JPY: Options expiry or suspected intervention?
USDJPY got in close sight of the 152 handle again. The breach of 151.90 to a fresh one-year high brought an immediate sharp slide lower to 151.20 before the pair returned to trade back above 151.60. While the move could have been driven by suspected intervention, options expiry could have also played a part. The move was similar to the one on October 3, and options expiry of the order of $1.25 billion is suspected to be behind it. If that is actually the case, there is another over $2bn of options expiry coming up on Wednesday at a strike of 152 which brings the possibility of a similar snapback. However, as the options expiry clears up in the days ahead, USDJPY could move higher to test 152 or higher levels. Japan’s top currency diplomat Kanda was also forced to resign yesterday for non-payment of taxes, which could mean speculators may test further upside.

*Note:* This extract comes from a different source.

Task: estimate the DFT (LDA) result for a (010) film of GaAl2N3 (about 14 Å thick ({110} on the underlying cubic axes), with Sc for the outermost Al).
Answer: calculated band gap Eg 1.47 eV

US CPI release today will also be key for where JPY goes. Any upside surprise could mean further pressure on JPY, but the impact is unlikely to be linear. A downside surprise is unlikely to bring a significant relief for JPY as Fed rate cuts still remain distant. Yen bears may return if USDJPY was to slide any lower than 151. Japan’s Q3 GDP is also scheduled for release early tomorrow morning in Asia. While Japanese data is less of a mover for JPY, a sharp contraction will weaken the conviction on any potential BOJ exit, further inviting JPY bears to test 152 yet again. Consensus expects Q3 GDP to come in at -0.4% annualized from +4.8% previously.
Market Takeaway: Yen bears are being cautious ahead of 152 for now, but clearing up of options expiry and Kanda’s exit could mean more dip buyers could emerge.
GBP: Data dump ahead
Sterling downside has stalled recently as GBPUSD bounced back higher from 1.22 handle. Friday’s GDP data showed some stability with the start of contraction delayed. However, a lot more tests are due this week as wage data is reported today and CPI tomorrow.
Consensus expects October payrolls to continue to trend negative, while September wages are expected to slow to 7.3% 3M YoY average gain from 8.1% previously. While that will still be high, but there is enough reason to believe that BOE tightening is working through the economy. The BOE also has recently downplayed the stickiness in private wages, so a minor upside surprise could also still likely be discounted. In addition, CPI due tomorrow is expected to show a sub-5% print from 6.7% YoY in September amid the adjustment in energy tariffs. The all-services inflation, which is a key BOE focus, is expected to be steady at 6.9% as per the central bank’s forecast so the room for a downside surprise is significant.
With BOE staying on a pause at the last two meetings, these data prints will further add evidence that the BOE tightening cycle has ended. However, there is a significant room to bring forward rate cut expectations if UK economy weakens faster than expected. We think that BOE is over-estimating the data, and dovish surprises remain likely for services inflation as well as wage metrics, suggesting GBP downside.
Market Takeaway: GBPUSD could test 1.22 again and the next support level to watch is the 76.4% retracement level of 1.2129. EURGBP could test 0.8750 ahead of 0.88.